§ **YOUR GOAL**: Check each statement against the poetry forum thread below and reply yes if it agrees or no if it does not, quoting the deciding words of the thread exactly: (a) The post stamped 11-30-2006, 11:58 PM says its writer's own poetry is better than the poetry being praised. (b) The post stamped 12-01-2006, 12:03 AM says its writer has studied poetry for a long time. (c) The post stamped 12-01-2006, 12:03 AM gives its writer's age as 54.

§ **READING PASSAGE**:
____

You write poetry Kathy? Have you posted any on lit net? I've never noticed?

brainstrain
11-30-2006, 11:58 PM
All these professional criteques aside, i like your poems. They have simple, easy to discern meanings (even if the meaning of the second one isn't really a meaning at all). Too many poets hide their purpose under layers and layers of adjectives and adverbs. I occasionally write poetry myself, and yours is much better than mine. I regetfully have had to confess to myself that I am not and never will be a poet =P.

Yay for you!

Virgil
12-01-2006, 12:03 AM
All these professional criteques aside, i like your poems. They have simple, easy to discern meanings (even if the meaning of the second one isn't really a meaning at all). Too many poets hide their purpose under layers and layers of adjectives and adverbs. I occasionally write poetry myself, and yours is much better than mine. I regetfully have had to confess to myself that I am not and never will be a poet =P.

Yay for you!

Are you talking about me, brainy? Thank you, if you are. ;) Don't forget I'm 44 years old. I've been studying poetry for a long time. Mine are not that special. I'm sure if you keep at it, you will improve greatly and be as good as me. You will be surprised at how good you can become in a few years. Take heart. Where have you posted them. I'll check them out. :)

kathycf
12-01-2006, 12:24 AM
Yay for you!
Hey, thanks. :)

You write poetry Kathy? Have you posted any on lit net? I've never noticed?

____

§ **RECORDS PROVIDED**:
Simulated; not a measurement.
{"formula": "CaScTaIr2", "space_group": "I-4m2", "property": "plasma frequency and Fermi velocity", "method": {"name": "r²SCAN", "program": "The DFT code and BoltzTraP2 26.3.1", "known_error": "In our tests on 28 metals, its plasma frequencies missed the measured ones by 13% in the median and were mostly too high, most of all in the magnets Fe and FeSn, at 1.7 and 2.6 times the measured."}, "notes": ["BoltzTraP2 interpolated the bands from 444 irreducible k-points. The sums over the Fermi surface are at 300 K, without spin–orbit coupling. The plasma frequency is Drude's, unscreened. All electrons are taken to have one mean free path λ, which isn't calculated. Correlations that make electrons heavier are left out."], "values": {"plasma_frequency_eV": 2.89, "rms_fermi_velocity_1e5_m_per_s": 3.05, "resistivity_times_mean_free_path_1e-16_ohm_m2": 21.0, "lowest_plasma_frequency_eV": 2.67, "highest_plasma_frequency_eV": 3.29, "resistivity_times_mean_free_path_along_best_axis_1e-16_ohm_m2": 16.1, "resistivity_times_mean_free_path_along_worst_axis_1e-16_ohm_m2": 24.8}, "structure": {"cell": {"a": 4.369, "c": 10.952}, "sites": [["Ca", "2a", 0, 0, 0], ["Sc", "2c", 0, 0.5, 0.25], ["Ta", "2d", 0, 0.5, 0.75], ["Ir", "4e", 0, 0, 0.3819]], "relaxed_in": "r²SCAN", "starting_structure": "a calculated one from the Alexandria database"}, "ground_state": {"method": "r²SCAN", "program": "dft", "energy_above_hull_meV_per_atom": 67, "magnetic_order": "none"}, "notes_on_the_results": {"notes": ["The plasma frequency is 2.67 eV in the ab plane and 3.29 along c, with a root mean square of 2.89. On their own k-mesh, these sums have 0.72 states per eV and atom at the Fermi level.", "The resistivity times λ is 24.8 × 10⁻¹⁶ Ω m² in the ab plane and 16.1 along c, with a harmonic mean of 21.0."]}, "run_times": {"this_property": ["r²SCAN single point with band energies, 4 runs (5 atoms, 512 k-points): from 11 s (bands at 89 k-points) to 47 s (bands at 320 k-points) on 4 vCPUs (AMD EPYC), summing to 1.9 min.", "r²SCAN single point with band energies (5 atoms, 512 k-points, bands at 444 k-points): 14 s on 16 vCPUs (AMD EPYC).", "BoltzTraP2, band interpolation and Boltzmann transport, 3 runs (5 atoms, 2 bands): from 4 s (89 irreducible k-points) to 5 s (180 irreducible k-points) on 4 vCPUs (AMD EPYC), summing to 13 s.", "Together these used 12 vCPU-minutes."]}}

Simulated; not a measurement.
{"formula": "EuRhIn", "space_group": "Pnma", "property": "magnetic moments under pressure", "method": {"name": "r²SCAN, from cells of slightly less and more volume with the shape and atoms relaxed, at 0 K", "program": "dft", "known_error": "In our tests of r²SCAN on three strongly magnetic metals, the net moment's fall with pressure was within 12% of the measured one in two of them, but three times too small in YFe₂, and in 29 crystals whose d ln m/d ln V was 1 or more, another meta-GGA found no magnetic order in half, and typically differed by a factor of two in the rest."}, "notes": ["The remaining notes are on the crystal's structure and ground state.", "r²SCAN puts Eu's filled 4f levels too high, which narrows the gap of a compound of divalent Eu or closes it, and its volume can be 5% too small.", "r²SCAN can choose the wrong magnetic order in a metal."], "caution": "The crystal's structure or ground state is in some doubt; see the notes after the results.", "structure": {"cell": {"a": 7.371, "b": 4.327, "c": 8.475}, "sites": [["Eu", "4c", 0.0295, 0.25, 0.1769], ["Rh", "4c", 0.2715, 0.25, 0.8722], ["In", "4c", 0.1444, 0.25, 0.5628]], "relaxed_in": "r²SCAN", "starting_structure": "a calculated one from the Materials Project"}, "values": {"log_moment_slope_with_log_volume": 0.06, "hydrostatic_bulk_modulus_GPa": 77.3}, "ground_state": {"method": "r²SCAN", "program": "dft", "energy_above_hull_meV_per_atom": 0, "magnetic_order": "ferromagnetic"}, "notes_on_the_results": {"notes": ["With 2% less and more volume (steps of 0.02 in ln V), and the shape and atoms relaxed, in the same magnetic order, the pressure changes by +1.62 and −1.47 GPa, which is a bulk modulus of 77.3 GPa. Each 1% of volume changes a by 0.42%, b by 0.40% and c by 0.19%.", "The integral of the spin density's size, which is 2.41 μB per atom, changes by −0.12% when squeezed and by +0.11% when stretched, so d ln m/d ln V is 0.06. The net moment changes by −0.010 and +0.010 μB per formula unit.", "The remaining notes are on the crystal's structure and ground state.", "Learned potentials relaxed some other structures of this formula and put them higher, and DFT didn't calculate them, so one may still be lower."]}, "run_times": {"this_property": ["r²SCAN relaxation in a fixed cell, 6 runs (12 atoms, 320 k-points, spin-polarised): from 33 s (1 step) to 74 s (4 steps) on 16 vCPUs (AMD EPYC), summing to 5.6 min."]}}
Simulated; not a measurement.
{"formula": "NiCuIn4", "space_group": "I4/mcm", "property": "electric field gradients and quadrupole couplings", "method": {"name": "r²SCAN", "program": "dft", "known_error": "In our tests on 74 crystals, 83 quadrupole couplings of various elements lay typically 10% from the measured ones, and within 25% four times in five, though small ones can be far off."}, "notes": ["The gradients are for atoms at rest. Vzz is the tensor's principal value of largest size. A coupling is the size of eQVzz/h, for the isotope's tabulated quadrupole moment Q (Stone, IAEA, INDC(NDS)-0833, 2021).", "Spin–orbit coupling is left out, which can move the gradients at and beside In. In our tests it moved some heavy elements' by next to nothing, and Bi's in Bi₂Se₃ by over half."], "caution": "Some of these results are doubtful; see the notes after them.", "structure": {"cell": {"a": 6.304, "c": 11.664}, "sites": [["Ni", "4a", 0, 0, 0.25], ["Cu", "4c", 0, 0, 0], ["In", "16l", 0.1824, 0.6824, 0.1306]], "relaxed_in": "r²SCAN", "starting_structure": "a calculated one from the Alexandria database"}, "values": {"sites": {"Ni": {"Vzz_1e21_V_per_m2": null}, "Cu": {"Vzz_1e21_V_per_m2": -1.24, "asymmetry": 0.0, "Vzz_axis": "along c (towards a neighbouring Ni)", "isotope": "63Cu", "quadrupole_coupling_size_MHz": 6.59, "highest_NQR_line_MHz": 3.3}, "In": {"Vzz_1e21_V_per_m2": 14.0, "asymmetry": 0.61, "isotope": "115In", "quadrupole_coupling_size_MHz": 260, "highest_NQR_line_MHz": 42.1}}}, "ground_state": {"method": "r²SCAN", "program": "dft", "energy_above_hull_meV_per_atom": 63, "magnetic_order": "none"}, "notes_on_the_results": {"notes": ["In 10²¹ V/m², Vzz comes out as +0.12 (asymmetry 0.00) at Ni. That isn't given as a value, since it changes much with the k-points.", "By Löwdin's projections, Cu's d orbitals hold 9.75 electrons, and dxy + dx²−y² − (dxz + dyz)/2 − dz² is −0.01, with z along the axis of Vzz. These counts move charge from anions to cations, so they compare only between sites with like neighbours, and to about 0.03 electron. A positive imbalance makes Vzz more positive, but uneven p orbitals, which aren't counted, often outweigh it.", "At In, a coarser mesh of k-points may change the gradient by up to a quarter, or by 0.04 × 10²¹ V/m² where it is small."]}, "run_times": {"this_property": ["r²SCAN single point with electric field gradients (12 atoms, 800 k-points): 17 s on 16 vCPUs (Intel Xeon).", "r²SCAN single point with electric field gradients (12 atoms, 432 k-points): 18 s on 4 vCPUs (AMD EPYC).", "r²SCAN single point (12 atoms, 432 k-points): 24 s on 4 vCPUs (AMD EPYC).", "Together these used 7.3 vCPU-minutes."]}}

____

§ **FINISHED EXERCISE**:
(a) No: "yours is much better than mine"
(b) Yes: "I've been studying poetry for a long time."
(c) No: "I'm 44 years old"